What is being asked: An exact reproduction of all entries is required.

Records provided:
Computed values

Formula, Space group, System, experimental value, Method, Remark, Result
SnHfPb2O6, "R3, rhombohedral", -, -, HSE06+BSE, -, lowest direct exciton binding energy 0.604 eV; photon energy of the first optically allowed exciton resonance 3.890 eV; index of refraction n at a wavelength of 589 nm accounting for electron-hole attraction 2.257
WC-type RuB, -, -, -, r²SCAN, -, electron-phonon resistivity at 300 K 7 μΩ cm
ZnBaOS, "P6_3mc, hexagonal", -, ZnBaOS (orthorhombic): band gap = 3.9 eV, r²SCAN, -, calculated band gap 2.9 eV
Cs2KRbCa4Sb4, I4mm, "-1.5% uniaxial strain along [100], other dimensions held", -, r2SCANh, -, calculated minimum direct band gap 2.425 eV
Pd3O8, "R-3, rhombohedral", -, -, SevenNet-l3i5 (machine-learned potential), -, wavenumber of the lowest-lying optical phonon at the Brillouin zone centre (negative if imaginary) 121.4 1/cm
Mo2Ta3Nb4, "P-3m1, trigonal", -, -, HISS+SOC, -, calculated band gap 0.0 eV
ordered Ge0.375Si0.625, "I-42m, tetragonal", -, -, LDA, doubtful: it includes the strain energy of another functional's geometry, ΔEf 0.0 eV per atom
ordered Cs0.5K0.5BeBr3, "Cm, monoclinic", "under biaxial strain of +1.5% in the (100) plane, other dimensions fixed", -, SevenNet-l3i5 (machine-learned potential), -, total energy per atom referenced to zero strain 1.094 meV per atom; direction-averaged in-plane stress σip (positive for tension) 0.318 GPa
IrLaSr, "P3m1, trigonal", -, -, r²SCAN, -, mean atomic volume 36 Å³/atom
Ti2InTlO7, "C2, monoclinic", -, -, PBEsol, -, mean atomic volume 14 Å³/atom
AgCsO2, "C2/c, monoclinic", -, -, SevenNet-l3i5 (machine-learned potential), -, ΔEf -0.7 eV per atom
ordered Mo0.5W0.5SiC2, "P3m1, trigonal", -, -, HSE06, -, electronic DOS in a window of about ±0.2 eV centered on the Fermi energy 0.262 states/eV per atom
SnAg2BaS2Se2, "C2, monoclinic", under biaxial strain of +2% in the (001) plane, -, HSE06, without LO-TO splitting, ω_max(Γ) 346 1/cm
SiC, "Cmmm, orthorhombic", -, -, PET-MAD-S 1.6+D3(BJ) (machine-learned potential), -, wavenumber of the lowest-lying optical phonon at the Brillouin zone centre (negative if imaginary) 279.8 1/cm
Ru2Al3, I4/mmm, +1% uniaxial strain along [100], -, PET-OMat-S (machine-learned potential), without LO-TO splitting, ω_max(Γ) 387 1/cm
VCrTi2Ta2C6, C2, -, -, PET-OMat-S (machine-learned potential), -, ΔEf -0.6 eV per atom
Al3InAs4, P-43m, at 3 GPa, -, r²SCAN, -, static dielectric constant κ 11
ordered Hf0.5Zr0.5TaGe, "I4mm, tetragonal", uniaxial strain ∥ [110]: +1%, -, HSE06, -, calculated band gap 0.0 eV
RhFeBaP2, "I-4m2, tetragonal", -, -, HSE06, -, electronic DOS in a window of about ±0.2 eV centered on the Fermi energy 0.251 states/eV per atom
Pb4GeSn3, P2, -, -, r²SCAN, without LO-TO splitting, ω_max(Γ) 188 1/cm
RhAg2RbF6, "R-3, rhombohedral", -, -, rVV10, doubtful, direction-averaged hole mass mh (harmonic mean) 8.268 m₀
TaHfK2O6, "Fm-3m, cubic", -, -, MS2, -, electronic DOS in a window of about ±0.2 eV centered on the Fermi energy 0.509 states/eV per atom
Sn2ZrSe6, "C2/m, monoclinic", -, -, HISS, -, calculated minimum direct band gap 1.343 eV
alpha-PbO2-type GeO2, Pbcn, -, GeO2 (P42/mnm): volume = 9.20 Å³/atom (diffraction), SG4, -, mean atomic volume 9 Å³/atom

Answer space:
Computed values

Formula, Space group, System, experimental value, Method, Remark, Result
SnHfPb2O6, "R3, rhombohedral", -, -, HSE06+BSE, -, lowest direct exciton binding energy 0.604 eV; photon energy of the first optically allowed exciton resonance 3.890 eV; index of refraction n at a wavelength of 589 nm accounting for electron-hole attraction 2.257
WC-type RuB, -, -, -, r²SCAN, -, electron-phonon resistivity at 300 K 7 μΩ cm
ZnBaOS, "P6_3mc, hexagonal", -, ZnBaOS (orthorhombic): band gap = 3.9 eV, r²SCAN, -, calculated band gap 2.9 eV
Cs2KRbCa4Sb4, I4mm, "-1.5% uniaxial strain along [100], other dimensions held", -, r2SCANh, -, calculated minimum direct band gap 2.425 eV
Pd3O8, "R-3, rhombohedral", -, -, SevenNet-l3i5 (machine-learned potential), -, wavenumber of the lowest-lying optical phonon at the Brillouin zone centre (negative if imaginary) 121.4 1/cm
Mo2Ta3Nb4, "P-3m1, trigonal", -, -, HISS+SOC, -, calculated band gap 0.0 eV
ordered Ge0.375Si0.625, "I-42m, tetragonal", -, -, LDA, doubtful: it includes the strain energy of another functional's geometry, ΔEf 0.0 eV per atom
ordered Cs0.5K0.5BeBr3, "Cm, monoclinic", "under biaxial strain of +1.5% in the (100) plane, other dimensions fixed", -, SevenNet-l3i5 (machine-learned potential), -, total energy per atom referenced to zero strain 1.094 meV per atom; direction-averaged in-plane stress σip (positive for tension) 0.318 GPa
IrLaSr, "P3m1, trigonal", -, -, r²SCAN, -, mean atomic volume 36 Å³/atom
Ti2InTlO7, "C2, monoclinic", -, -, PBEsol, -, mean atomic volume 14 Å³/atom
AgCsO2, "C2/c, monoclinic", -, -, SevenNet-l3i5 (machine-learned potential), -, ΔEf -0.7 eV per atom
ordered Mo0.5W0.5SiC2, "P3m1, trigonal", -, -, HSE06, -, electronic DOS in a window of about ±0.2 eV centered on the Fermi energy 0.262 states/eV per atom
SnAg2BaS2Se2, "C2, monoclinic", under biaxial strain of +2% in the (001) plane, -, HSE06, without LO-TO splitting, ω_max(Γ) 346 1/cm
SiC, "Cmmm, orthorhombic", -, -, PET-MAD-S 1.6+D3(BJ) (machine-learned potential), -, wavenumber of the lowest-lying optical phonon at the Brillouin zone centre (negative if imaginary) 279.8 1/cm
Ru2Al3, I4/mmm, +1% uniaxial strain along [100], -, PET-OMat-S (machine-learned potential), without LO-TO splitting, ω_max(Γ) 387 1/cm
VCrTi2Ta2C6, C2, -, -, PET-OMat-S (machine-learned potential), -, ΔEf -0.6 eV per atom
Al3InAs4, P-43m, at 3 GPa, -, r²SCAN, -, static dielectric constant κ 11
ordered Hf0.5Zr0.5TaGe, "I4mm, tetragonal", uniaxial strain ∥ [110]: +1%, -, HSE06, -, calculated band gap 0.0 eV
RhFeBaP2, "I-4m2, tetragonal", -, -, HSE06, -, electronic DOS in a window of about ±0.2 eV centered on the Fermi energy 0.251 states/eV per atom
Pb4GeSn3, P2, -, -, r²SCAN, without LO-TO splitting, ω_max(Γ) 188 1/cm
RhAg2RbF6, "R-3, rhombohedral", -, -, rVV10, doubtful, direction-averaged hole mass mh (harmonic mean) 8.268 m₀
TaHfK2O6, "Fm-3m, cubic", -, -, MS2, -, electronic DOS in a window of about ±0.2 eV centered on the Fermi energy 0.509 states/eV per atom
Sn2ZrSe6, "C2/m, monoclinic", -, -, HISS, -, calculated minimum direct band gap 1.343 eV
alpha-PbO2-type GeO2, Pbcn, -, GeO2 (P42/mnm): volume = 9.20 Å³/atom (diffraction), SG4, -, mean atomic volume 9 Å³/atom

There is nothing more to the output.